Germany can play a key role today in helping Israel meet the enormous challenges that we face.
I want to welcome you to Jerusalem, Mr. President.
I was very moved, as were the people of Israel, by the fact that you chose to make your first trip as President of Germany to Israel. I think this is highly symbolic of the unique relations between our two countries, and in coming here to express your support for Israel, you follow the footsteps of many German leaders who have confronted their past with clarity and with courage, and committed themselves to a different future between Germany and the Jewish people and the Jewish state.
The relations between our two countries are strong and they are varied. There is significant security and diplomatic cooperation. I’ve just spoken on the phone with Angela Merkel in a very important conversation that touches on the relations of our two countries. And remember that Germany is Israel’s largest trading partner in Europe, and also, I think, a bastion of stability and friendship. We view it as such.
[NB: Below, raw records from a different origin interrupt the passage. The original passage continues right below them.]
Neural-network predictions for materials that may not exist

Task: estimate the ML-r²SCAN result for IrNi3 (space group Pmmn, #59) (remark: without LO-TO splitting).
Answer: highest zone-center phonon 266 cm⁻¹

Task: estimate the ML-r²SCAN+rVV10 result for Cs2ThSe6 (space group P42/nmc) (remark: without LO-TO splitting).
Answer: highest zone-center phonon 287 cm⁻¹

Q: What does ML-r²SCAN give for LiSb3S5 (space group C2/m) (remark: without LO-TO splitting)?
A: The highest zone-center phonon is 375 cm⁻¹.

Task: estimate the ML-r²SCAN+rVV10 result for BrCaSeTl (space group R3m, #160) (remark: without LO-TO splitting).
Answer: highest zone-center phonon 199 cm⁻¹

Task: estimate the ML-r²SCAN result for K2O7RaTa2 (space group I4/mmm, #139) (remark: without LO-TO splitting).
Answer: highest zone-center phonon 752 cm⁻¹

Q: What does ML-r²SCAN give for BaGa2O8Si2 (space group C2/c, #15) (remark: without LO-TO splitting)?
A: The highest zone-center phonon is 1091 cm⁻¹.

Task: estimate the ML-r²SCAN+rVV10 result for Al2As6Ca5Zn2 (space group Cmc21, #36) (remark: without LO-TO splitting).
Answer: highest zone-center phonon 355 cm⁻¹

Q: What does ML-r²SCAN give for IrPTe (space group P213) (remark: without LO-TO splitting)?
A: The highest zone-center phonon is 383 cm⁻¹.

Task: estimate the ML-r²SCAN+rVV10 result for BGeLiS4 (space group I-4, #82) (remark: without LO-TO splitting).
Answer: highest zone-center phonon 619 cm⁻¹

Task: estimate the ML-r²SCAN result for Os9P10PtScSi12 (space group Cmc21, #36) (remark: without LO-TO splitting).
Answer: highest zone-center phonon 533 cm⁻¹

Q: What does ML-r²SCAN give for Na2Cd(SO4)2 (sodium cadmium sulfate) (space group C2/c, #15) (remark: without LO-TO splitting)?
A: The highest zone-center phonon is 1211 cm⁻¹.

Task: estimate the ML-r²SCANh result for Cu3K2Mn4O12Tl3 (space group C2/m, #12) (remark: without LO-TO splitting).
Answer: highest zone-center phonon 712 cm⁻¹

Q: What does ML-r²SCAN+rVV10 give for Al2CsCuS4 (space group Cm, #8) (remark: without LO-TO splitting)?
A: The highest zone-center phonon is 505 cm⁻¹.

Task: estimate the ML-r²SCAN result for GaLi3Se3 (space group C2/c, #15) (remark: without LO-TO splitting).
Answer: highest zone-center phonon 381 cm⁻¹

Q: What does ML-r²SCAN give for O6SnTeZn (space group P-31c, #163) (remark: without LO-TO splitting)?
A: The highest zone-center phonon is 719 cm⁻¹.

Q: What does ML-r²SCAN give for Pt4SO7 (space group Fm-3m) (remark: without LO-TO splitting)?
A: The highest zone-center phonon is 743 cm⁻¹.

Q: What does ML-r²SCAN+rVV10 give for ordered In0.75Ga0.25P (space group P-43m, #215) (remark: without LO-TO splitting)?
A: The highest zone-center phonon is 347 cm⁻¹.

Task: estimate the ML-r²SCAN result for (H3O)NO3 (space group Pna21) (remark: without LO-TO splitting).
Answer: highest zone-center phonon 3592 cm⁻¹

Task: estimate the ML-r²SCAN+rVV10 result for Ba3OP2 (space group Pbam, #55) (remark: without LO-TO splitting).
Answer: highest zone-center phonon 466 cm⁻¹

Q: What does ML-r²SCAN+U give for Ba3FeO9Ta2 (space group C2/m, #12) (remark: without LO-TO splitting)?
A: The highest zone-center phonon is 813 cm⁻¹.

Q: What does ML-r²SCAN+rVV10 give for AgIrK4Sn9 (space group Fmm2, #42) (remark: without LO-TO splitting)?
A: The highest zone-center phonon is 205 cm⁻¹.

Task: estimate the ML-r²SCAN+U result for CoSc2O4 (space group Fd-3m) (remark: without LO-TO splitting).
Answer: highest zone-center phonon 641 cm⁻¹

Q: What does ML-r²SCAN give for GdNbO4 (gadolinium orthoniobate) (space group I41/a, #88) (remark: without LO-TO splitting)?
A: The highest zone-center phonon is 804 cm⁻¹.

Task: estimate the ML-r²SCAN result for HfLa2NiO6 (space group P21/c, #14) (remark: without LO-TO splitting).
Answer: highest zone-center phonon 688 cm⁻¹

We cooperate in the fields of science, in the fields of energy, agriculture, water, health, technology. Many, many fields, and we intend to expand that cooperation further in our annual meeting of governments that will take place in January with the visit of the German Cabinet here.
Since World War II, a democratic Germany has helped foster security and prosperity for Europe, and it has also worked to advance peace and stability around the world.
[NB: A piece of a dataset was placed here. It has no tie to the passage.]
Task: estimate the ML-r2SCAN+D4 result for Pd3Sb2(0001) surface (R-3m).
Answer: E_vac − EF 4.69 eV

I think that Germany can play a key role today in helping Israel meet the enormous challenges that we face. As we’ve just discussed – we were looking at a map in my office here, and this map clearly shows the Middle East – and the great challenge that confronts the Middle East and the peace of the world from Iran’s attempt to develop nuclear weapons. And as the leaked diplomatic cables remind us, Iran’s pursuit of a nuclear weapons program is perceived as a threat not merely by Israelis, but also by states throughout the region and around the world.
Germany can help the pursuit of peace between Israel and its Palestinian neighbors. We’ve discussed briefly, and will do so further in our dinner conversation, about the various projects that Germany is pursuing, economic projects and infrastructure projects, to try to help the Palestinians. This is very much in our interest as well, and we welcome this cooperation.
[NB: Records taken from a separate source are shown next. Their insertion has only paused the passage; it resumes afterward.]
A fitted model's guesses for possibly hypothetical materials (not calculations).

Q: What does ML-r2SCAN with HSE06 band edges give for RhSn on ZnO(0001) (remark: this method failed a lab check)?
A: The Schottky barrier to the conduction band is -0.22 eV.

Q: What does ML-r2SCAN+rVV10 with HSE06 band edges give for ZnGa2O4(100) (Fd-3m) with a SrIn2P2(0001) (P6_3/mmc) overlayer?
A: The valence band discontinuity ΔEv (positive if higher in SrIn2P2) is 3.58 eV.

Task: estimate the ML-r2SCAN+rVV10 result for the (011) surface of BiSb3Te6 (Pmc21).
Answer: ionization energy 5.08 eV

Task: estimate the ML-HSE06+SOC result for the junction between Zn0.0625Cd0.9375Te and Hg0.375Cd0.625S0.6875Te0.3125 grown on CdTe(001) (remark: this method failed a lab check).
Answer: valence band discontinuity ΔEv (positive if higher in Zn0.0625Cd0.9375Te) 0.06 eV

Q: What does ML-r2SCAN give for a dilute Ni impurity in bcc tungsten?
A: The solution enthalpy referenced to the pure solute element is 1.28 eV.

Task: estimate the ML-r2SCAN+rVV10 result for a LaAgTl2(110) slab (I4/mmm).
Answer: E_vac − EF 3.67 eV

Q: What does ML-HSE06 give for a Ho substitutional on Sr in SrSnTeO6 (P312) (remark: further charges may be stable; 4f levels left out)?
A: The donor level (0/+) above Ev is 4.19 eV.

Q: What does ML-r2SCAN give for Ag2Al2GeO6 (C2/m)?
A: The valence-band hole effective mass is 1.57 mₑ.

Task: estimate the ML-r2SCAN+rVV10 result for amorphous IGTO (In:Ga:Sn = 49:33:18) (remark: a learned potential made the glass).
Answer: density 6.37 g/cm^3

Task: estimate the ML-r2SCAN result for Mg2CdZnO4 (Pmn2_1).
Answer: average linear thermal expansion coefficient at room temperature 4.6 10⁻⁶/K

Q: What does ML-r2SCAN give for HfTiSn3O10 (Cm)?
A: The CBM effective mass is 1.45 mₑ.

Q: What does ML-r2SCAN+rVV10 with HSE06 band edges give for monolayer PtTe2 on TaC(100) (remark: this method failed a lab check)?
A: The Schottky barrier to the conduction band is 0.53 eV.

Despite all the setbacks and difficulties, we will continue to pursue peace. We hope that we have in the Palestinian Authority a partner that is willing to forge an historic compromise between our two peoples, to give our children and our grandchildren a future of hope and prosperity and security.
As we work to achieve, Mr. President, this historic peace, we know that Germany will stand firmly by our side. So it’s a special pleasure for me to welcome you here today with your colleagues in Jerusalem. Welcome.